Conservationists are cheering the first steelhead trout spawning run here since 2013.
“It’s very significant,” said Bob Brem, a founding board member of Coastal Habitat Education and Environmental Restoration, or CHEER.
He and colleagues, some of whom have fished local waters for more than half a century, worried that the prolonged absence of spawning steelhead could mean the entire native population in the Pajaro River Watershed had been wiped out.
When three or four generations of the species just never happen, “it can put a real dent in things,” Brem said.
And while they have only seen a handful of spawning steelhead so far, they are optimistic that there are many more they can’t see because recent storms have left the waterways so cloudy.
A scientific study he and Herman Garcia commissioned in the 1990s found not a single steelhead in the four-county watershed that empties into the Pacific at Monterey Bay, a devastating discovery that sent them scrambling for a reason.
Further study revealed that acid illegally dumped into one of the creeks from the agricultural industry had so thoroughly poisoned the water that it wiped out virtually all riparian wildlife and kept the steelhead away. Once legal action halted the dumping the fish returned almost immediately, according to Garcia, CHEER’s executive director.
But building their numbers back up to previous levels has always been a challenge, he said, because so many factors, both natural and man-made, can interfere with the fish’s life cycle.
Even now, although buoyed by the sightings this week of a half-dozen fish in the 25-inch range spawning and building nests in Dave’s Creek at the base of Uvas Dam, and expecting more, no one knows how big the run will be or how many of the hatch will survive to adulthood.
Since the last verified run in 2013, the fish faced severe drought conditions in 2014 and 2015, when, in order to preserve supplies, water officials drastically cut flows into the system from Uvas Reservoir.
As creeks dried up and the connections to the Pajaro River and ocean were lost, young and adult fish were trapped and died in evaporating pools.
“Then in 2016, last year, we had some Mother Nature issues. The creeks plugged up [with debris] from big storms,” he said, blocking the 40-mile migration to spawning grounds in the system’s tributaries for most steelhead.

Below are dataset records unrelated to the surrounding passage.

zinc iodide [#142] / RPBE//rev-vdW-DF2 (remark: not checked against measurements) / harmonic enthalpy of formation at 298 K (from solid Zn and I2 gas at 1 bar): -0.622 eV/atom
Nb4O5 [P42/nmc] / r2SCAN+rVV10//rev-vdW-DF2 (remark: not checked against measurements; open d shells are described poorly without a U) / harmonic enthalpy of formation at 298 K (from solid Nb and O2 gas at 1 bar): -2.455 eV/atom
Hf2Al3 [Fdd2] / RPBE//rev-vdW-DF2 / harmonic enthalpy of formation at 298 K: -0.417 eV/atom
molybdenum oxytrichloride [#14] / r2SCAN+rVV10//rev-vdW-DF2 (remark: not checked against measurements; has imaginary modes; open d shells are described poorly without a U) / harmonic enthalpy of formation at 298 K (from solid Mo and O2 gas at 1 bar and Cl2 gas at 1 bar): -1.402 eV/atom
zirconium monobromide [#166] / r2SCAN+rVV10//rev-vdW-DF2 (remark: not checked against measurements; its phonons are doubtful) / harmonic enthalpy of formation at 298 K (from solid Zr and Br2 gas at 1 bar): -1.335 eV/atom
niobium dioxide [#88] / optB88-vdW//rev-vdW-DF2 (remark: not checked against measurements) / harmonic enthalpy of formation at 298 K (from solid Nb and O2 gas at 1 bar): -2.801 eV/atom
V4O7 [P-1] / r2SCAN+rVV10//rev-vdW-DF2 (remark: not checked against measurements; open d shells are described poorly without a U) / harmonic enthalpy of formation at 298 K (from solid V and O2 gas at 1 bar): -2.726 eV/atom
O1-cobalt dioxide / rev-vdW-DF2 (remark: not checked against measurements; has imaginary modes; open d shells are described poorly without a U) / harmonic enthalpy of formation at 298 K (from solid Co and O2 gas at 1 bar): -0.981 eV/atom
platinum tetrafluoride [#43] / rev-vdW-DF2 (remark: not checked against measurements; has imaginary modes) / harmonic enthalpy of formation at 298 K (from solid Pt and F2 gas at 1 bar): -1.285 eV/atom
dinickel phosphide [#189] / RPBE//rev-vdW-DF2 (remark: not checked against measurements) / harmonic enthalpy of formation at 298 K (from solid Ni and black phosphorus): -0.463 eV/atom
Ni31 Si12 [#150] / optB88-vdW//rev-vdW-DF2 / harmonic enthalpy of formation at 298 K: -0.420 eV/atom
molybdenum tetraphosphide [#15] / rev-vdW-DF2 (remark: not checked against measurements) / harmonic enthalpy of formation at 298 K (from solid Mo and black phosphorus): -0.360 eV/atom
niobium pentafluoride [#12] / optB88-vdW//rev-vdW-DF2 (remark: not checked against measurements; has imaginary modes) / harmonic enthalpy of formation at 298 K (from solid Nb and F2 gas at 1 bar): -3.240 eV/atom
NiAs-type vanadium phosphide / r2SCAN+rVV10//rev-vdW-DF2 (remark: not checked against measurements) / harmonic enthalpy of formation at 298 K (from solid V and black phosphorus): -0.906 eV/atom
Hf3P2 [Pnma] / rev-vdW-DF2 (remark: not checked against measurements) / harmonic enthalpy of formation at 298 K (from solid Hf and black phosphorus): -1.176 eV/atom
tantalum pentachloride [#12] / r2SCAN+rVV10//rev-vdW-DF2 (remark: not checked against measurements; has imaginary modes) / harmonic enthalpy of formation at 298 K (from solid Ta and Cl2 gas at 1 bar): -1.635 eV/atom
rhombohedral aluminum carbide [#166] / optB88-vdW//rev-vdW-DF2 (remark: not checked against measurements) / harmonic enthalpy of formation at 298 K: -0.266 eV/atom
Nb5 P3 [#62] / optB88-vdW//rev-vdW-DF2 (remark: not checked against measurements) / harmonic enthalpy of formation at 298 K (from solid Nb and black phosphorus): -0.863 eV/atom
Al3 Pt2 [#164] / RPBE//rev-vdW-DF2 / harmonic enthalpy of formation at 298 K: -0.977 eV/atom
Nb3B2 [P4/mbm] / rev-vdW-DF2 (remark: not checked against measurements) / harmonic enthalpy of formation at 298 K: -0.672 eV/atom
B1 Pt2 [#194] / r2SCAN+rVV10//rev-vdW-DF2 (remark: not checked against measurements) / harmonic enthalpy of formation at 298 K: -0.198 eV/atom
Rh5 Si3 [#55] / rev-vdW-DF2 / harmonic enthalpy of formation at 298 K: -0.719 eV/atom
palladium triphosphide [#204] / rev-vdW-DF2 (remark: not checked against measurements; counts from a falsely ferromagnetic state of an element) / harmonic enthalpy of formation at 298 K (from solid Pd and black phosphorus): -0.277 eV/atom
Mo8 P5 [#6] / RPBE//rev-vdW-DF2 (remark: not checked against measurements) / harmonic enthalpy of formation at 298 K (from solid Mo and black phosphorus): -0.491 eV/atom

“We actually had a couple of pairs that made it through and started spawning and laid their eggs,” Garcia recalled. “Then on March 5 and March 12 we had those two giant storms that came through and they blew out the nests.”

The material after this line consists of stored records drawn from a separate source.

| Crystal | Symmetry | Theory | Remark | Result |
|---|---|---|---|---|
| tetragonal GaAl4Sb5 | No. 82 | PET-MAD-S 1.6 (machine-learned potential) | - | elastic stiffness constant C44 35.09 GPa; ν_H 0.278; Vickers hardness (empirical model) 3.980 GPa; longitudinal sound speed in the polycrystalline material 4.394 km/s; S-wave velocity of the polycrystalline material 2.437 km/s; θ_D^el 261.8 K |
| GaIn4As3P2 | R3m | PET-MAD-S 1.6 (machine-learned potential) | - | elastic stiffness constant C44 25.84 GPa; ν_H 0.294; Vickers hardness (empirical model) 4.343 GPa; longitudinal sound speed in the polycrystalline material 4.368 km/s; S-wave velocity of the polycrystalline material 2.361 km/s; θ_D^el 263.9 K |
| tetragonal Ni4NbV3 | No. 139 | SevenNet-0 (machine-learned potential) | - | elastic stiffness constant C44 72.93 GPa; ν_H 0.396; longitudinal sound speed in the polycrystalline material 5.649 km/s; S-wave velocity of the polycrystalline material 2.340 km/s; θ_D^el 338.4 K |
| trigonal NbMoSi4C6 | No. 156 | MACE-MPA-0 (machine-learned potential) | doubtful: the cell is unstable against strain in DFT | elastic stiffness constant C44 84.57 GPa; ν_H 0.265; longitudinal sound speed in the polycrystalline material 8.366 km/s; S-wave velocity of the polycrystalline material 4.734 km/s; θ_D^el 692.3 K |
| rhombohedral AlB4P3As2 | No. 160 | PET-OMAD-S (machine-learned potential) | - | elastic stiffness constant C44 72.89 GPa; ν_H 0.219; Vickers hardness (empirical model) 12.81 GPa; longitudinal sound speed in the polycrystalline material 7.958 km/s; S-wave velocity of the polycrystalline material 4.771 km/s; θ_D^el 652.9 K |
| cubic NbRhPb | No. 216 | DFT-LDA | - | elastic stiffness constant C44 58.01 GPa; ν_H 0.345; longitudinal sound speed in the polycrystalline material 4.672 km/s; S-wave velocity of the polycrystalline material 2.271 km/s; θ_D^el 281.3 K |
| trigonal Sr2ZnAs2 | No. 156 | PET-OMat-S (machine-learned potential) | - | elastic stiffness constant C44 11.04 GPa; ν_H 0.271; longitudinal sound speed in the polycrystalline material 3.522 km/s; S-wave velocity of the polycrystalline material 1.974 km/s; θ_D^el 210.2 K |
| tetragonal Ti3Au2 | No. 139 | SevenNet-l3i5 (machine-learned potential) | doubtful: it relaxed to a cell whose proportions differ from the given one's by over 8% | elastic stiffness constant C44 44.61 GPa; ν_H 0.370; longitudinal sound speed in the polycrystalline material 3.812 km/s; S-wave velocity of the polycrystalline material 1.731 km/s; θ_D^el 225.1 K |
| tetragonal Ag2CuSbS4 | No. 82 | DFT (PBEsol) | - | elastic stiffness constant C44 23.45 GPa; ν_H 0.382; longitudinal sound speed in the polycrystalline material 4.244 km/s; S-wave velocity of the polycrystalline material 1.854 km/s; θ_D^el 223.5 K |
| tetragonal Ir4Ga3Al | No. 123 | PET-OMat-S (machine-learned potential) | - | elastic stiffness constant C44 83.36 GPa; ν_H 0.374; longitudinal sound speed in the polycrystalline material 4.465 km/s; S-wave velocity of the polycrystalline material 2.006 km/s; θ_D^el 278.5 K |
| rhombohedral Sr4Te3 | No. 166 | DFT (PBEsol) | - | elastic stiffness constant C44 15.23 GPa; ν_H 0.275; longitudinal sound speed in the polycrystalline material 3.254 km/s; S-wave velocity of the polycrystalline material 1.812 km/s; θ_D^el 176.4 K |
| tetragonal ZrMoGe2Sb2 | No. 99 | PET-MAD-S 1.6 (machine-learned potential) | - | elastic stiffness constant C44 87.71 GPa; ν_H 0.214; longitudinal sound speed in the polycrystalline material 5.006 km/s; S-wave velocity of the polycrystalline material 3.020 km/s; θ_D^el 369.0 K |
| TaOsRh2 | P4/mmm | HSE06 hybrid DFT | doubtful: differences from other cells or methods may come from unequal k-meshes, smearings or other settings | elastic stiffness constant C44 230.3 GPa |
| hexagonal LuTaN2 | No. 194 | HSE06 hybrid DFT | - | elastic stiffness constant C44 202.3 GPa; ν_H 0.208; longitudinal sound speed in the polycrystalline material 6.296 km/s; S-wave velocity of the polycrystalline material 3.822 km/s; θ_D^el 556.7 K |
| tetragonal Au2InAlTe4 | No. 82 | DFT (PBEsol) | - | elastic stiffness constant C44 24.29 GPa; ν_H 0.352; longitudinal sound speed in the polycrystalline material 3.312 km/s; S-wave velocity of the polycrystalline material 1.584 km/s; θ_D^el 168.8 K |
| tetragonal AgIn2SbS2 | No. 119 | DFT (PBEsol) | - | elastic stiffness constant C44 19.43 GPa; ν_H 0.366; longitudinal sound speed in the polycrystalline material 3.771 km/s; S-wave velocity of the polycrystalline material 1.734 km/s; θ_D^el 193.6 K |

Volunteer crews from CHEER were ready to clear the 12 major plugs in the system, where dense mounds of tree trunks and limbs snarled the creek beds from bank to bank and made them impassable.
But rain-saturated land made access to the stream and riverbanks impossible in the winter of 2015-2016, so the cleanup was not undertaken until the summer of 2016—too late for the spawning run, according to Garcia.
“Two years of drought and then in 2016 the winter conditions created a situation that didn’t allow fish migration, then we spent the summer [of 2016] taking out those plugs so that fish could get in this winter and they came barreling in, so we got our fish back,” he said.
Steelhead trout are the same fish as the rainbow trout, but the latter spends its entire life in fresh water and the former live a major part of their lives in the Pacific. They look different as adults because of their different diets and environments.
Females can lay as many as 10,000 eggs in nests called redds, and, unlike salmon, which die after they spawn, both male and female steelhead return to the ocean and make annual spawning runs, sometimes more than once a year, during lifetimes that can last as many as a dozen or so years. They can grow to between 40 and 50 pounds.